=== Your assignment ===
Retype, exactly and only, each line from the one containing "Sr -1.581 2.977 -0.638" to the end of the records below.

^^^^^^^^

Relaxed structures: SrH2

In SrH2, one Sr atom in 8 was replaced by K, Ca or La. All runs used one cell of 24 atoms, in which the atoms and the lattice relaxed.

SrH2 (Pnma), relaxed in r2SCAN+D4 (VASP):
{"group": "Pnma", "cell": {"a": 6.309, "b": 3.825, "c": 7.264}, "sites": [["H", "4c", 0.0269, 0.25, 0.1784], ["H", "4c", 0.1454, 0.25, 0.572], ["Sr", "4c", 0.2394, 0.75, 0.3882]]}

SrH2 (Pnma), relaxed in PBE+D3(BJ) (CP2K):
{"group": "Pnma", "cell": {"a": 6.27, "b": 3.817, "c": 7.23}, "sites": [["H", "4c", 0.0266, 0.25, 0.1807], ["H", "4c", 0.1462, 0.25, 0.572], ["Sr", "4c", 0.2398, 0.75, 0.3886]]}

K substituting for Sr in SrH2 (Pnma), 1 in 8, spin-polarized, relaxed in PBEsol (VASP):
24
Lattice="-5.9973 3.9818 -0.0573 5.9973 3.9818 0.0573 -0.0651 -3.9818 -7.1043" pbc="T T T"
H -2.061 0.995 -6.611
Sr -4.472 0.995 -6.488
Sr 1.466 0.995 -6.464
H 3.89 0.995 -6.503
H -0.089 -1.108 -5.705
H -0.089 3.099 -5.705
H 2.812 -0.92 -5.2
H 2.812 2.911 -5.2
H -5.001 0.995 -4.156
K -1.502 0.995 -4.21
Sr 4.436 0.995 -4.217
H 1.577 0.995 -4.088
H 4.912 2.891 -2.885
Sr -4.609 2.97 -2.926
Sr 1.388 3.003 -2.869
H -1.085 3.081 -2.943
H 3.014 0.995 -1.907
H 2.906 4.977 -1.781
H 0.088 0.995 -1.438
H 0.049 4.977 -1.406
H -4.031 2.994 -0.635
Sr -1.581 2.977 -0.638
H 1.967 2.979 -0.578
Sr 4.416 2.996 -0.581

K substituting for Sr in SrH2 (Pnma), 1 in 8, spin-polarized, relaxed in r2SCAN+D4 (VASP):
24
Lattice="-6.1736 3.9565 -0.0493 6.1736 3.9565 0.0493 -0.0567 -3.9565 -7.2088" pbc="T T T"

^^^^^^^^

=== Solution for this exercise ===
Sr -1.581 2.977 -0.638
H 1.967 2.979 -0.578
Sr 4.416 2.996 -0.581

K substituting for Sr in SrH2 (Pnma), 1 in 8, spin-polarized, relaxed in r2SCAN+D4 (VASP):
24
Lattice="-6.1736 3.9565 -0.0493 6.1736 3.9565 0.0493 -0.0567 -3.9565 -7.2088" pbc="T T T"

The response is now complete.